22nd Chaos Communication Congress
Private Investigations

Richard Johnson
Day 3
Room Saal 2
Start time 18:00
Duration 01:00
ID 926
Event type Lecture
Track Hacking
Language English

Disassembler Internals II: Automated Data Structure Recognition

Disassembler Internals II is an advanced look at the power of programmatic disassembly analysis. The talk will focus on data structure recognition for the purposes of reducing time spent reverse engineering protocols and proprietary file formats.

Disassembler Internals II is an advanced look at programmatic disassembly analysis with a focus on data structure recognition. The original Disassember Internals presentation given at Toorcon 7 discussed the basic concepts required to build a high-level disassembler. These topics included binary format parsing, opcode disassemblers, and elementary disassembly analysis algorithms for indentifying relationships within the code. These topics will be reintroduced to bring attendees up to speed, and Disassembler Internals II will take the audience to the next level with a discussion of techniques for programmatically recognizing data structures.
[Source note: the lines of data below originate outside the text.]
## rhombohedral AlCrGa<sub>2</sub>O<sub>6</sub> (R-3)
ML-r2SCAN+U and HSE06 results
strongest infrared line wavenumber: 489 cm^-1

## monoclinic Ti<sub>4</sub>Mg<sub>3</sub>SrO<sub>12</sub> (Pm)
ML-r2SCAN results
strongest infrared line wavenumber: 163 cm^-1

## FrGaS2 (R-3m)
ML-r2SCAN+rVV10 and r2SCAN results
strongest infrared line wavenumber: 254 cm^-1

## orthorhombic AgLiF<sub>3</sub> (Pnma)
ML-PBEsol+U results
strongest infrared line wavenumber: 393 cm^-1

## tetragonal ZnTa<sub>2</sub>Sr<sub>4</sub>As<sub>2</sub>O<sub>15</sub> (I4/m)
ML-r2SCAN results
strongest infrared line wavenumber: 396 cm^-1

## monoclinic BeCN<sub>2</sub> (P2<sub>1</sub>/c)
ML-r2SCAN results
strongest infrared line wavenumber: 2284 cm^-1

## trigonal ZrRbIO<sub>6</sub> (P312)
ML-r2SCAN results
strongest infrared line wavenumber: 497 cm^-1

## tetragonal SrP<sub>2</sub>O<sub>4</sub> (P4/nmm)
ML-r2SCAN+rVV10 and r2SCAN results
strongest infrared line wavenumber: 867 cm^-1

## monoclinic ZnAg<sub>2</sub>GeSe<sub>2</sub>S<sub>2</sub> (C2)
ML-r2SCAN results
strongest infrared line wavenumber: 343 cm^-1

## Ca3SnSi2O9 (P-1)
ML-r2SCAN results
strongest infrared line wavenumber: 905 cm^-1

## rhombohedral UGeCl<sub>6</sub> (R-3)
ML-r2SCAN+U+rVV10 and HSE06 results
strongest infrared line wavenumber: 211 cm^-1

## triclinic CoY<sub>3</sub>O<sub>6</sub> (P-1)
ML-r2SCAN results
strongest infrared line wavenumber: 378 cm^-1

## triclinic FeTi<sub>3</sub>Ba<sub>2</sub>P<sub>6</sub>O<sub>24</sub> (P1)
ML-r2SCAN+U and HSE06 results
strongest infrared line wavenumber: 963 cm^-1

## tetragonal MoTiGd<sub>2</sub>O<sub>8</sub> (I-4)
ML-r2SCAN results
strongest infrared line wavenumber: 707 cm^-1

## monoclinic VMg<sub>3</sub>O<sub>4</sub> (Pm)
ML-PBEsol results
strongest infrared line wavenumber: 436 cm^-1

## orthorhombic Al<sub>2</sub>Sc<sub>2</sub>As<sub>2</sub>O<sub>9</sub> (Pbam)
ML-r2SCAN results
strongest infrared line wavenumber: 599 cm^-1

The ability to properly identify high-level data structures is crucial in the process of reverse-engineering. General structure recognition is accomplished by tracking references to offsets within a known set of data. Depending on the complexity of the assembly code, a great percentage of fields can be immediately identified, reducing the amount tedious manual labor required when reversing a protocol or file format. Given advanced disassembler tools with cross- referencing abilities, tracking variables and examining the transfer of pointers from one location to another to identify high-level objects is fully attainable through static binary analysis. A view of how the program interacts with supplied data can be analyzed to determine memory allocation for structures, structure member data-types, and potential flaws in structure parsing code. This sort of analysis can be rapidly prototyped with IDA Pro and developed further as desired in custom reverse-engineering tools.

Finally, the presentation will discuss the usefulness of the concepts when applied to automated vulnerability discovery. The category of vulnerability discovery tools known as "fuzzers" can benefit greatly from the ability to automatically determine the structure of the data being manipulated. Fuzzers can be used to rapidly determine parsing errors in protocols and file formats. There are generally two approaches to software fuzzing: random manipulation of a valid dataset or using pre-defined protocol templates. The latter approach is typically more effective, but requires substantial effort to construct a protocol template that is useful for the fuzzer. The combination of fuzzing technology and algorithms for automatic protocol template generation will lead to intelligent fuzzers that are more effective at finding vulnerabilities. The presentation will conclude with a demonstration and release of a standalone console disassembler/analyzer for PE and ELF binaries and an IDA plugin capable of identifying structures in code.